F. Revenue Recognition
Revenues on sales of products are recognized at the time of shipment
of goods. Development fee revenue is recognized when deemed payable
under the agreement.
Item 2. MANAGEMENT'S DISCUSSION AND ANALYSIS OF FINANCIAL CONDITION
AND RESULTS OF OPERATIONS
RESULTS OF OPERATIONS
The Company's net loss for the three months ended September 30, 1995,
of $930,368 represents an increase in net loss of $281,276 as compared
to the three months ended September 30, 1994. The net loss for the
six months ended September 30, 1995 of $975,489 represents a decrease
in net loss of $40,100 as compared to the six months ended September
30, 1994. The factors which contributed to these changes in net
income are discussed below.
REVENUES
Consolidated
Consolidated revenues decreased by $852,579 during the three months
ended September 30, 1995 as compared to the three months ended
September 30, 1994. Consolidated revenues for the six months ended
September 30, 1995 decreased by $1,220,151 compared to the same period
last year.
Product Segment
Gross revenues attributable to the Product Segment during the three-
and six-month periods ended September 30, 1995 decreased by $243,157
and $460,934, respectively, as compared to the prior periods.

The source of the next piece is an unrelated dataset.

Calculations on TiMnCo<sub>4</sub> (F-43m, no. 216) (+3% biaxial strain in the (001) plane, other dimensions held) with AM05 yield a net spin moment of 1.4 Bohr magnetons per atom.

Calculations on Nb<sub>3</sub>Ru<sub>4</sub>In (R-3m, no. 166) (+1.5% biaxial strain in the (0001) plane) with rMS-RPBEl yield an electronic density of states near the Fermi level (within about 0.2 eV) of 1.099 states/eV per atom.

During
the current three-month period, the reduction was due primarily to
decreases in sales of solar heating products of $140,249, radiant
heating products of $37,314, and solar electric products of $67,655.
The decline in solar heating sales was mainly the result of
significantly lower export shipments of domestic hot water heating
products. In Fiscal 1995 the solar electric business revenues
included several one-time power system sales, and in Fiscal 1996 the
first system of this type will be installed during the third quarter.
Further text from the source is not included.